[Page excerpt]:
One of those was our friend "Jonah", who has been hanging out with us more and more, desiring more church and interactions with God and other Christians lately. He had a picture of Andre from his memorial service and aside from a security guard that my group talked to for a while, most of our time was with "Jonah". His good friend's death had caused him to think even more about death, heaven, hell, this life and how we live it. This sad occasion had opened his eyes even more (and probably many others) to the dangers of living our lives however we want, pursuing every pleasure and using little caution. As I shared with him, I was reminded myself of how God sets up rules for us, not to be a killjoy,  but to protect us. He shows us His love in that way - by setting up boundaries from things that will hurt and damage us whether physically, emotionally or spiritually.

 By God's divine "coincidence", the sermon prepared by Jeremiah before he even knew about Andre's death, happened to be about death. The scripture passages included Luke 12:13-21 and Luke 9:23-26. The former passage tells the parable of a rich man who lived only for selfish gain and whose death came abruptly causing all of his hard-earned wealth to fall into other's hands. The latter includes some of Jesus' words to His closest friends right after He has told them about his own imminent death: "...If you try to hang on to your life, you will lose it. But if you give up your life for my sake, you will save it. And what do you benefit if you gain the whole world but are yourself lost or destroyed..."

As Jeremiah spoke, I had to smile (internally at least) at how so much of what he was saying and reading from the bible was addressing questions that Jonah had just been sharing. There weren't many of us at the bible study this time, but it almost seemed like God had prepared it just for those who did attend.

God has given us all a second chance at life and Jeremiah got to share that part of his story with everyone who attended the Refuge service. (The sermon is available online to watch atanytime: )

Death is not something that most of us choose to dwell on, but it is inevitable for everyone regardless of how much we try to avoid thinking about it. Last Thursday presented an opportunity for all of us to consider our own impending death and reevaluate the focus and purpose of our lives. Many of us spent several minutes talking about Jesus' words after the sermon.

 As we asked ourselves how we were living, the reality of the recent death of Andre made our answers all that much more important. How about you -  What are you living for? And will it suffice when your life ends at the judgement seat of a holy God?

[Problem description]:
Check the three statements that follow against the page excerpt about Jonah and Jeremiah's sermon. For each, reply yes if it agrees with the excerpt or no if it does not, and quote the exact words that decide it.
(a) Jeremiah prepared the sermon after he learned of Andre's death.
(b) Jonah had a picture of Andre from the memorial service.
(c) The bible study was crowded this time.

[Stored data]:
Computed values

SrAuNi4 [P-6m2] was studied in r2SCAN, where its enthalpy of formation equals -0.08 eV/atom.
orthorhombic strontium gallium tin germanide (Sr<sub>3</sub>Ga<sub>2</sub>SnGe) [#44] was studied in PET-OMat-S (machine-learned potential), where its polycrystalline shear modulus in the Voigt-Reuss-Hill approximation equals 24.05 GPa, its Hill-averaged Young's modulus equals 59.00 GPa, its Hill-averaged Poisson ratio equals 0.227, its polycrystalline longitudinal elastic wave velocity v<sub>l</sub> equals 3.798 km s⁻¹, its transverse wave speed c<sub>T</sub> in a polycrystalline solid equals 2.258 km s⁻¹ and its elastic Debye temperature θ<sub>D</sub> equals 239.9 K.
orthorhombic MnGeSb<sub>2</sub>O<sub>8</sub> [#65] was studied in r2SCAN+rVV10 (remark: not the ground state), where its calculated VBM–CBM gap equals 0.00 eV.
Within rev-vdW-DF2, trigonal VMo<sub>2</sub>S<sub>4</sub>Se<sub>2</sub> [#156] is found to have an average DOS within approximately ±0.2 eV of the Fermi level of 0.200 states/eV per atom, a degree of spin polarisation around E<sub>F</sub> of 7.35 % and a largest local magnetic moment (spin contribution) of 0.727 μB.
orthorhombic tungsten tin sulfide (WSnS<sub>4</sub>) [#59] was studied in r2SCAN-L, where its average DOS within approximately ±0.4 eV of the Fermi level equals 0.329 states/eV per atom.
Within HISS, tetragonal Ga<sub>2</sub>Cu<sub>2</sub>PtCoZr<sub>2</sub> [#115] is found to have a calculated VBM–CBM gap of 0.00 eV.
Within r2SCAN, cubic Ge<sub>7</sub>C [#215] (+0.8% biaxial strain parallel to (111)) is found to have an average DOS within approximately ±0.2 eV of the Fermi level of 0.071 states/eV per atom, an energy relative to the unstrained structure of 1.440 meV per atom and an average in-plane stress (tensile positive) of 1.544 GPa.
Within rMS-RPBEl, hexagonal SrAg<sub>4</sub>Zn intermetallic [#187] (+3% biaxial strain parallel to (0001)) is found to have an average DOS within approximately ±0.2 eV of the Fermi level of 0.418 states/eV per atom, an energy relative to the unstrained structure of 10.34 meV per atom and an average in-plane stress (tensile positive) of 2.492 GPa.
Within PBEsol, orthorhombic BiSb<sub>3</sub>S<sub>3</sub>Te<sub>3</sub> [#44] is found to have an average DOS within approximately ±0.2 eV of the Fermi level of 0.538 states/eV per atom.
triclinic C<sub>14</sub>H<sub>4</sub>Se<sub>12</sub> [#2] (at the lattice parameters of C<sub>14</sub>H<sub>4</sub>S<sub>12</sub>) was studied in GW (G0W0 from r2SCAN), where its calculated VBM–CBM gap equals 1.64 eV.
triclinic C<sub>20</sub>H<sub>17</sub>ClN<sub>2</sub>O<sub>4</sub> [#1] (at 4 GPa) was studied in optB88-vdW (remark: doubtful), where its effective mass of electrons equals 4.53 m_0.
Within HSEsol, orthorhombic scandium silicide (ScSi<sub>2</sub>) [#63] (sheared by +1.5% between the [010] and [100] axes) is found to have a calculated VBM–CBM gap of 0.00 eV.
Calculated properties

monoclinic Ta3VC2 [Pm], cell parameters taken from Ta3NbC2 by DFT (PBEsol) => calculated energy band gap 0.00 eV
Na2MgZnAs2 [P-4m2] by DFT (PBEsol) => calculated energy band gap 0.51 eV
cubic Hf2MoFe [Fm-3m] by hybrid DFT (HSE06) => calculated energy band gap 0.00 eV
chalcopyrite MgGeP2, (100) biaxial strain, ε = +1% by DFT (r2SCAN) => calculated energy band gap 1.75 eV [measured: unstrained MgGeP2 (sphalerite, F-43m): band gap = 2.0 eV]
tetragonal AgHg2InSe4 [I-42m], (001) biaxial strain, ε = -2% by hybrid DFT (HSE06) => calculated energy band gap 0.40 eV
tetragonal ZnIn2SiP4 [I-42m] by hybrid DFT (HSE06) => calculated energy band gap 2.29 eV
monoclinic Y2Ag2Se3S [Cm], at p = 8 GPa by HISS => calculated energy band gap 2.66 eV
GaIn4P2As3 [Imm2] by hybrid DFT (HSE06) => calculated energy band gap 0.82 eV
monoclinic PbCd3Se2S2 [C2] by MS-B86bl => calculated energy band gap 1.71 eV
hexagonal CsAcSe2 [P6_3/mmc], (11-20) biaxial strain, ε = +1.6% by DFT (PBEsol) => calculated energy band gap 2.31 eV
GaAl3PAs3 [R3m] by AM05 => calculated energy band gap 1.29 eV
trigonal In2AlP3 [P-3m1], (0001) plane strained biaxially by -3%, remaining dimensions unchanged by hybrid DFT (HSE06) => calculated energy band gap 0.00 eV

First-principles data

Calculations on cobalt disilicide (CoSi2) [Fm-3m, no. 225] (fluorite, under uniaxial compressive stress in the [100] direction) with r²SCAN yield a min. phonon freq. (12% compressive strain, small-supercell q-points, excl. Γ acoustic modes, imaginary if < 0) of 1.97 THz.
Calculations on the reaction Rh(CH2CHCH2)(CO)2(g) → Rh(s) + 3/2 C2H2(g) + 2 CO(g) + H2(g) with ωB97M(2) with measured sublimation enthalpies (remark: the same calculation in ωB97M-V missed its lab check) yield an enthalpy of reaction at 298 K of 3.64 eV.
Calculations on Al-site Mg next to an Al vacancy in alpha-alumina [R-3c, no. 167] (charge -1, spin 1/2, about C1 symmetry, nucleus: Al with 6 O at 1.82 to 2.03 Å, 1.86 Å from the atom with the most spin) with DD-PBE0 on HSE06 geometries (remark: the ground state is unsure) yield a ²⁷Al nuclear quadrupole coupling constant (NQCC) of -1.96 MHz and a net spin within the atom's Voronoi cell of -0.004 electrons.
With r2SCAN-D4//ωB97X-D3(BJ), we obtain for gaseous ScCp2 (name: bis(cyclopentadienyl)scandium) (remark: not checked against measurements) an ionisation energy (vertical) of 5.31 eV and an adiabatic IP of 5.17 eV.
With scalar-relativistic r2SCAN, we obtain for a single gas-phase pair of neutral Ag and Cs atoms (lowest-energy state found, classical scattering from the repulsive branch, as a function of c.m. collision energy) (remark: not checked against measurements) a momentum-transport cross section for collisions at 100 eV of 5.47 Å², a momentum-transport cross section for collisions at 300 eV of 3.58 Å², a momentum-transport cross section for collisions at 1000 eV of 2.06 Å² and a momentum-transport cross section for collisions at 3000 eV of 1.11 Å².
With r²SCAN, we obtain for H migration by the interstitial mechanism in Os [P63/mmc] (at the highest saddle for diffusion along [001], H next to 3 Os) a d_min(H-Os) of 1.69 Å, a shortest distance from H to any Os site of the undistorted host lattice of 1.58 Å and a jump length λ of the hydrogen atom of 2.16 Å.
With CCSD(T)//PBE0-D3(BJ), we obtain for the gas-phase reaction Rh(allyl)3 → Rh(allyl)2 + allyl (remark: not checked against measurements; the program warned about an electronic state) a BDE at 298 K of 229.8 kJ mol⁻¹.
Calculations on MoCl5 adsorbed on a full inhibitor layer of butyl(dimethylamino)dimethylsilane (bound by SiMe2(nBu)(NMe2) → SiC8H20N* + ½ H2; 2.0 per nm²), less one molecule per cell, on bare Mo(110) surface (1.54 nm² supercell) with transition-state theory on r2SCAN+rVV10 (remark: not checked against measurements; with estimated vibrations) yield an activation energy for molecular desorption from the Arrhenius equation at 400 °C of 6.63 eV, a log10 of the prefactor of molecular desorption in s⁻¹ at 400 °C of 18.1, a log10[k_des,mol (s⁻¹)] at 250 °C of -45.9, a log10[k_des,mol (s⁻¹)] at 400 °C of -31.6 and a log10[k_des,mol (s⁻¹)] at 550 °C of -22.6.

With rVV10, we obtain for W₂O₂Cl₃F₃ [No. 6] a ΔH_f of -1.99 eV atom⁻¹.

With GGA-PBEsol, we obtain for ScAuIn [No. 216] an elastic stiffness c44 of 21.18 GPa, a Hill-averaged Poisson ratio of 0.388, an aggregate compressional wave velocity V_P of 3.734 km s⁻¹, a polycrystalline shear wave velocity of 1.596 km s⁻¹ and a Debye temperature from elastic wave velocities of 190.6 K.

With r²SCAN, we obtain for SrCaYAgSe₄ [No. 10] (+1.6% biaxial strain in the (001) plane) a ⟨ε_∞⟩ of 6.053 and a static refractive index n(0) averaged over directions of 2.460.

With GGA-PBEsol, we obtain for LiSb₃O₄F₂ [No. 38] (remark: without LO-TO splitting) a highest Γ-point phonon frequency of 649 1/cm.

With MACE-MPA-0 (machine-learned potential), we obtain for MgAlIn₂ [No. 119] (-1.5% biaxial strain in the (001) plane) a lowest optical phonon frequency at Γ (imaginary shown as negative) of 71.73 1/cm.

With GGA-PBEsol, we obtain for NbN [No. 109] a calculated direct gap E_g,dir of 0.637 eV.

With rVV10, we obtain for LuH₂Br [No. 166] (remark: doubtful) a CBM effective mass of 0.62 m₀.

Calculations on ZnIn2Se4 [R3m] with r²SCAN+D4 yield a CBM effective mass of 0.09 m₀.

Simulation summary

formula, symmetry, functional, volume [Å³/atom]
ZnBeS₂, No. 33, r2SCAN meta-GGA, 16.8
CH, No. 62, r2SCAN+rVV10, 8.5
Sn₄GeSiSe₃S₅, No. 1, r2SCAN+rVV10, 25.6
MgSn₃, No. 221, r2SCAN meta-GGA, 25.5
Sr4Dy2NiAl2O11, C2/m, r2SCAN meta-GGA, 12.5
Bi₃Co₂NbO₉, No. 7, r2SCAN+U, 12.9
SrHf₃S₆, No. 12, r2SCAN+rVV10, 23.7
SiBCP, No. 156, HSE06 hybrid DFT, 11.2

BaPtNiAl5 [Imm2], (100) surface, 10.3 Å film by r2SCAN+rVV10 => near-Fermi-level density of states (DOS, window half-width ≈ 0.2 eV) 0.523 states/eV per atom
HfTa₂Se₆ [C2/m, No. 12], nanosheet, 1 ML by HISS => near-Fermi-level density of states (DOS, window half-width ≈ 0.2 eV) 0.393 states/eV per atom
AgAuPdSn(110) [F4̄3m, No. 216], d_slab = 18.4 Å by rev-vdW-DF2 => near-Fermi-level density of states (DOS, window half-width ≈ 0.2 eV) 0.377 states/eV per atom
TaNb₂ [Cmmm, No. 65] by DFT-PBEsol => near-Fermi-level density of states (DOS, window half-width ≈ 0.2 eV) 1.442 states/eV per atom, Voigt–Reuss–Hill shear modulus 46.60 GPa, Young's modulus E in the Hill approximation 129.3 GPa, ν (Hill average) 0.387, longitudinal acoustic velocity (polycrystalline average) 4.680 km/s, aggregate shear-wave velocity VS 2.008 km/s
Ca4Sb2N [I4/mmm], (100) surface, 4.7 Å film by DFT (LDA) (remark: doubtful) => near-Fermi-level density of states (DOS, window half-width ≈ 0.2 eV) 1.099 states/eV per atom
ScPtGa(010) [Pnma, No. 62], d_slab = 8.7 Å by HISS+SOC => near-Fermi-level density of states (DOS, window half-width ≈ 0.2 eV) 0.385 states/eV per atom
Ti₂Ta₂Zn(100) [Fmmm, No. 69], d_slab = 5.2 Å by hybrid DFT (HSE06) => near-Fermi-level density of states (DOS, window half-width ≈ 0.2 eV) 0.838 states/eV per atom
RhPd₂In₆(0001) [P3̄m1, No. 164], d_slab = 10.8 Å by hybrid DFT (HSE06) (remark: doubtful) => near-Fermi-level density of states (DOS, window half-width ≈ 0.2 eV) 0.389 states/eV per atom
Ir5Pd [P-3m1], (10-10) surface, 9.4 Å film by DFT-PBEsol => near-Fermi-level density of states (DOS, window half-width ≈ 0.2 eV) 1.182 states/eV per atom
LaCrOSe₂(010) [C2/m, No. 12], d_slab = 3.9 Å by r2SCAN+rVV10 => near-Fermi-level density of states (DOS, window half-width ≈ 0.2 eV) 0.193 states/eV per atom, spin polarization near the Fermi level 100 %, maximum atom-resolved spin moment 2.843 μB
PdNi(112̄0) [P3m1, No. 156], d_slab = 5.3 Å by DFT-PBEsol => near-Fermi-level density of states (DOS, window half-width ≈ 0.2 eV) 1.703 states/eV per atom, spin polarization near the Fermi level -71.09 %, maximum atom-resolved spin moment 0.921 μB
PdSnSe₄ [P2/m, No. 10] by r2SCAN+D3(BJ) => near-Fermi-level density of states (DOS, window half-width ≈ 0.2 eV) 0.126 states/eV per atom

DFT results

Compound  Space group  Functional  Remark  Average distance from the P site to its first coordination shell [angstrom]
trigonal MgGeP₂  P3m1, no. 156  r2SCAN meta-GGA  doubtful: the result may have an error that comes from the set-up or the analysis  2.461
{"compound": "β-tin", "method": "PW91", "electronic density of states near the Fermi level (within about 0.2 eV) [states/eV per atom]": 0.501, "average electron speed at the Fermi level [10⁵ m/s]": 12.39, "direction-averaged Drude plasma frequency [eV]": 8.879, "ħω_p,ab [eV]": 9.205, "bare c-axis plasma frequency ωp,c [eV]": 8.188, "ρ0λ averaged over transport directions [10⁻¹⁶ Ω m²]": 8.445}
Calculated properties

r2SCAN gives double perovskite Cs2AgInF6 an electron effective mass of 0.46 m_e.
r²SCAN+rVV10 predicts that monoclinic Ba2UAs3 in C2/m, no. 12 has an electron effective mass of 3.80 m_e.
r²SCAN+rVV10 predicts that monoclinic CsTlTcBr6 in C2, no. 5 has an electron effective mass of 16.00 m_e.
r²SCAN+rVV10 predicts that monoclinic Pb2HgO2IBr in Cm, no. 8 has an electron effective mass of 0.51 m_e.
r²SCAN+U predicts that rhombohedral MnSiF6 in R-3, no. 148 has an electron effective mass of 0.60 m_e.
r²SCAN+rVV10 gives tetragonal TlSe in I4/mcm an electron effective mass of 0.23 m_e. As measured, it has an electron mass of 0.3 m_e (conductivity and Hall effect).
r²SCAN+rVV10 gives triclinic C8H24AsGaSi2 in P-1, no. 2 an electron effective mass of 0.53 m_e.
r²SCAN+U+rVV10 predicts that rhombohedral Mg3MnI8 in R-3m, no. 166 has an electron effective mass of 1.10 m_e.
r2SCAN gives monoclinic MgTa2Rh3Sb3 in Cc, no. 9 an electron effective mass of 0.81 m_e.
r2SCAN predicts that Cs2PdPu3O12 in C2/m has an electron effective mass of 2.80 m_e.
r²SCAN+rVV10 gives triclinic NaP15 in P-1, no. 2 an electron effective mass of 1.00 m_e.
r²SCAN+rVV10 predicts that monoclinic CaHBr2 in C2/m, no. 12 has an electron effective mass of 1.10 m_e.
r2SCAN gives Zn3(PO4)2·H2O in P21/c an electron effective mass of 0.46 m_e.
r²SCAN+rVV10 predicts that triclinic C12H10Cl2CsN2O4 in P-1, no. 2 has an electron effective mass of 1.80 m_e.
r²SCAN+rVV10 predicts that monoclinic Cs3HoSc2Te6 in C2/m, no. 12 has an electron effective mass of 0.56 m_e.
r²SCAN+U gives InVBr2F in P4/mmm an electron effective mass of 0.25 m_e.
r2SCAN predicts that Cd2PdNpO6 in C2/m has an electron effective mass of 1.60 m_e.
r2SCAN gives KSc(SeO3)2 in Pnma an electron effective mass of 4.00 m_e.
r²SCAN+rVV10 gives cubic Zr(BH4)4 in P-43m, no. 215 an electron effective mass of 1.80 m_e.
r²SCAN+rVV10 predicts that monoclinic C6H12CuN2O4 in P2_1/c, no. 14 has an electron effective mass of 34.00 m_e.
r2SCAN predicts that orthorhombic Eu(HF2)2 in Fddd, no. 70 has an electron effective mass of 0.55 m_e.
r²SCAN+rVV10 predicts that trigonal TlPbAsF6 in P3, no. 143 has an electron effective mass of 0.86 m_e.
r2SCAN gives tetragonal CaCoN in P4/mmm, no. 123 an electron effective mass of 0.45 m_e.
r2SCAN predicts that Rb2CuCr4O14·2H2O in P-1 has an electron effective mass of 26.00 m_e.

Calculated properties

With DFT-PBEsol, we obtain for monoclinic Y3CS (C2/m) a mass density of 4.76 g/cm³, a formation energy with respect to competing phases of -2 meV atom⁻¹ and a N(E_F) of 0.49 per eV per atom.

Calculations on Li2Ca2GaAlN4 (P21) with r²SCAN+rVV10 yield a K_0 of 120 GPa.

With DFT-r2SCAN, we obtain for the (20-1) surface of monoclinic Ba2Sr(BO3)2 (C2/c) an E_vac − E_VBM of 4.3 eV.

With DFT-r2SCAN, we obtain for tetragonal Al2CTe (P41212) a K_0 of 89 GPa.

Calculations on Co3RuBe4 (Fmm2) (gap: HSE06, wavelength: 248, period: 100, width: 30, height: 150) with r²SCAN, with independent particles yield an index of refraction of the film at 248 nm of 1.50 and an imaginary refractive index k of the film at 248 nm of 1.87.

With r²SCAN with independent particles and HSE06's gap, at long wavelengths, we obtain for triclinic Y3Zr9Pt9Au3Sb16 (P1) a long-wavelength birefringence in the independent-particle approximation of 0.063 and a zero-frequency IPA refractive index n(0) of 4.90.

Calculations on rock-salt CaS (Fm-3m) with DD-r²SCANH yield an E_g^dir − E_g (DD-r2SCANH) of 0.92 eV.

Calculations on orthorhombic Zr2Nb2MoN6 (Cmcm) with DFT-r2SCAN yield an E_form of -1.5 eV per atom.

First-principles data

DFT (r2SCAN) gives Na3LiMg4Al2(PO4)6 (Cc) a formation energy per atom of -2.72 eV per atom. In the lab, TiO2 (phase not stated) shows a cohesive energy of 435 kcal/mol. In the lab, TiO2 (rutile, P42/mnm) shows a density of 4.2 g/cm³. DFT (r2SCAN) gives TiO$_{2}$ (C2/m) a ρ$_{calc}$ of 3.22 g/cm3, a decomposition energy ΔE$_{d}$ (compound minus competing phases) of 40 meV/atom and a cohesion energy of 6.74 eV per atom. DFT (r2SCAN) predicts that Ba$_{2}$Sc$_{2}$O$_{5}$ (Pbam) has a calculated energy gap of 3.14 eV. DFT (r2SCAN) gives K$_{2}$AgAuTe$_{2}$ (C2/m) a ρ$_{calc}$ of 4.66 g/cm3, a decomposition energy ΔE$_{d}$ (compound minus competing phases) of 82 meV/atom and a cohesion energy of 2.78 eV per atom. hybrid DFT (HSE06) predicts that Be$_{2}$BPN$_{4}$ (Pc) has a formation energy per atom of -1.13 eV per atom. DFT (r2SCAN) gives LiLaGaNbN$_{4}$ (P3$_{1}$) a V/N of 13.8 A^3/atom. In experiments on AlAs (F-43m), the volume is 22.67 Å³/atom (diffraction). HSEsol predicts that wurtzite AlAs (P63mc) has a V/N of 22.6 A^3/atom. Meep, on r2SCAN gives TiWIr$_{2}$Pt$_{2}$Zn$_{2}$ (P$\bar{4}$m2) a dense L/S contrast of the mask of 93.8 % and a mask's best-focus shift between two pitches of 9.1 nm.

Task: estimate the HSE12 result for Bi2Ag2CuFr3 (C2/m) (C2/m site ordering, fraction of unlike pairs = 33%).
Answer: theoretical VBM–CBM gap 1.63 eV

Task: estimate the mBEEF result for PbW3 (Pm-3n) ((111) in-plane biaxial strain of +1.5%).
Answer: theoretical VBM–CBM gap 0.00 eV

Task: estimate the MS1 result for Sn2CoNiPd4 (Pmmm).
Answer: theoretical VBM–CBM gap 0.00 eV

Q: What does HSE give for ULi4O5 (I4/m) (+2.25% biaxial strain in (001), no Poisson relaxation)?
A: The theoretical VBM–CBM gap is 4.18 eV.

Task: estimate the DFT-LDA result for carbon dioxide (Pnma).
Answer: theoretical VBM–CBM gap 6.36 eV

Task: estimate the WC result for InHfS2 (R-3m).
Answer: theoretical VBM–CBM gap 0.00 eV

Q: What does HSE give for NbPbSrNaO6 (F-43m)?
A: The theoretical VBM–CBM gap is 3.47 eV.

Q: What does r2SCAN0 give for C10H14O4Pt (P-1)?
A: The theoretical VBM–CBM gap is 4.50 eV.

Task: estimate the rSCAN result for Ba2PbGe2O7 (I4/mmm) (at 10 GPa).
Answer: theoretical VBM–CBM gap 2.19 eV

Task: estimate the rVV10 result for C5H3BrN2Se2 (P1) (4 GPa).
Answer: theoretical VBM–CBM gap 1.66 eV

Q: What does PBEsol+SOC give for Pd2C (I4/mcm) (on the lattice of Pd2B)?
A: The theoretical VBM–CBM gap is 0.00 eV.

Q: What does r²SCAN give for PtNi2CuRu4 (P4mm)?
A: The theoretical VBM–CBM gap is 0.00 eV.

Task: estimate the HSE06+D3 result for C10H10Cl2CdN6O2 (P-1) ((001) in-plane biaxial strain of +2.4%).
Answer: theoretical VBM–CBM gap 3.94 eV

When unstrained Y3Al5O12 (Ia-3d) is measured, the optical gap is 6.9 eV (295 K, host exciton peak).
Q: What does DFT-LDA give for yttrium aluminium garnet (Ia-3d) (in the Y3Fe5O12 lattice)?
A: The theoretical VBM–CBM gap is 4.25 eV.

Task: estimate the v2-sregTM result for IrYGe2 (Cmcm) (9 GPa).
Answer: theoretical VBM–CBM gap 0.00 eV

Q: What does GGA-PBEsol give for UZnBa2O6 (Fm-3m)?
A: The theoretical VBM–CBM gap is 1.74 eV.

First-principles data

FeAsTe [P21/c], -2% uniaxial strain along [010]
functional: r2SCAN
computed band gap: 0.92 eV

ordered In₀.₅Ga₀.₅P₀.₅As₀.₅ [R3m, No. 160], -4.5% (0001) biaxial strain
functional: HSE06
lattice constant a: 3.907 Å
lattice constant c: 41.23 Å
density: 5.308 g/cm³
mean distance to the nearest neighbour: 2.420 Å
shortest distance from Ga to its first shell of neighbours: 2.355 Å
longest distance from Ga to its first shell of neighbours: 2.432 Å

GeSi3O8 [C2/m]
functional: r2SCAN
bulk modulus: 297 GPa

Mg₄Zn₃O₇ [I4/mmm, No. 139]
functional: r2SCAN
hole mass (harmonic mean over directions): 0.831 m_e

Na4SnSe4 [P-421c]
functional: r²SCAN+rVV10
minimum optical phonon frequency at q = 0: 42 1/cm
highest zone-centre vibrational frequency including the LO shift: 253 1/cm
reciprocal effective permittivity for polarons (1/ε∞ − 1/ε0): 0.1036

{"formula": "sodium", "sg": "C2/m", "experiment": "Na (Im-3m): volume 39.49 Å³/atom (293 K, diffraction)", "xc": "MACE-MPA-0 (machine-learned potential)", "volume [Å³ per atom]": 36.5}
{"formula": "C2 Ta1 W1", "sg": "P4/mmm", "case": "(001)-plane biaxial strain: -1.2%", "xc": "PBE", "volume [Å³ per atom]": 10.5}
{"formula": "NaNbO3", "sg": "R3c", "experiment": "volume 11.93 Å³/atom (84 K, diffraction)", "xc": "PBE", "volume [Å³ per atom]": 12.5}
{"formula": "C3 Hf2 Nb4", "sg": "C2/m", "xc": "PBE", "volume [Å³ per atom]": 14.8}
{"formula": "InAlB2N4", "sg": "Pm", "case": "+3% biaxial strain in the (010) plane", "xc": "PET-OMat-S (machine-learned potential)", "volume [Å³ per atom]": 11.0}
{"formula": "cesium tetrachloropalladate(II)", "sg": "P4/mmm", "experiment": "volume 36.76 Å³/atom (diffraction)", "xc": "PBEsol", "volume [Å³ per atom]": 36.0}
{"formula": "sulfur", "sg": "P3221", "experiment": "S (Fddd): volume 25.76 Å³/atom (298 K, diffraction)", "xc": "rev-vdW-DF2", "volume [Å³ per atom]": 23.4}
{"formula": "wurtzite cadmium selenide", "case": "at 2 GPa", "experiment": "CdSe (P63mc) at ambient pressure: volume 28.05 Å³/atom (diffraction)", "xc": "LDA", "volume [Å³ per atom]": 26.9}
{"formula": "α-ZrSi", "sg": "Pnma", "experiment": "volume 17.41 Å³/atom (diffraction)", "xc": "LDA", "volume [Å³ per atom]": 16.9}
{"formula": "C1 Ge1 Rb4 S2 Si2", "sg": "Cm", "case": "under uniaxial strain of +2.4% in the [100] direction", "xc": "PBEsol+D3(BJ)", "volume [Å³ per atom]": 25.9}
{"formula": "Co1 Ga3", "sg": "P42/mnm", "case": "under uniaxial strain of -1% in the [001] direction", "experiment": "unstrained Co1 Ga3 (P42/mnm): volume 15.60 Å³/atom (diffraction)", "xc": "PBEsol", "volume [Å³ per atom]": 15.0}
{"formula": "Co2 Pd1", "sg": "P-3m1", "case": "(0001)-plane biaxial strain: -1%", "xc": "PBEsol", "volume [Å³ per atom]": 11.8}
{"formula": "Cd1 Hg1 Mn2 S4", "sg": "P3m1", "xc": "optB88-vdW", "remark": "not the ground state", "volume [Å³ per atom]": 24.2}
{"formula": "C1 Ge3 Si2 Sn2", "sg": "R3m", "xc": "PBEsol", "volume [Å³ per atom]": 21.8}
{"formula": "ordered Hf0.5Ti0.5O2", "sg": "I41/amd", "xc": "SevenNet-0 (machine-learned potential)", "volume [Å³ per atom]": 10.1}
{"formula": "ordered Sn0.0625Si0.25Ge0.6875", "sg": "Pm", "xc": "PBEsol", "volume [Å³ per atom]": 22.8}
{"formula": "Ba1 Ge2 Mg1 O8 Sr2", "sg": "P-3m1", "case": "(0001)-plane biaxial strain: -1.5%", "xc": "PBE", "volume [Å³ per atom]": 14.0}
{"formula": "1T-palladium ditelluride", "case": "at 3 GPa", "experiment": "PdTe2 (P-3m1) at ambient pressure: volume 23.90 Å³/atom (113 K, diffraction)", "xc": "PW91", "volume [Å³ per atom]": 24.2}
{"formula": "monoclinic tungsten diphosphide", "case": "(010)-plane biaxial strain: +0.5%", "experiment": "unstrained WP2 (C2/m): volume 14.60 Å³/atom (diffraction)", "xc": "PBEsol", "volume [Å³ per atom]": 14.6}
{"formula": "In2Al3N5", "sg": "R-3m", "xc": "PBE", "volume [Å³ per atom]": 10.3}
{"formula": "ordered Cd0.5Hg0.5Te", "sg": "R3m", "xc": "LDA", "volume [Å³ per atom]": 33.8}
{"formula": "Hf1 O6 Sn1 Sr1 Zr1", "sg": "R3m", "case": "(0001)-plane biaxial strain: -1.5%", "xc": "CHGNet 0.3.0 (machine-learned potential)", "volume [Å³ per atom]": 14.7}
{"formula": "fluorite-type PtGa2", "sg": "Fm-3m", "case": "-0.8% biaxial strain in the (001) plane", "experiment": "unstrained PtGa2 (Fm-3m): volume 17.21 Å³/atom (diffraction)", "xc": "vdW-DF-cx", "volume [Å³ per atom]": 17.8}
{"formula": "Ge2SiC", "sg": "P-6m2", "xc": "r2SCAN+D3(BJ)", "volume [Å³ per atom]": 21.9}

[Answer space]:
(a) No: "the sermon prepared by Jeremiah before he even knew about Andre's death"
(b) Yes: "He had a picture of Andre from his memorial service"
(c) No: "There weren't many of us at the bible study this time"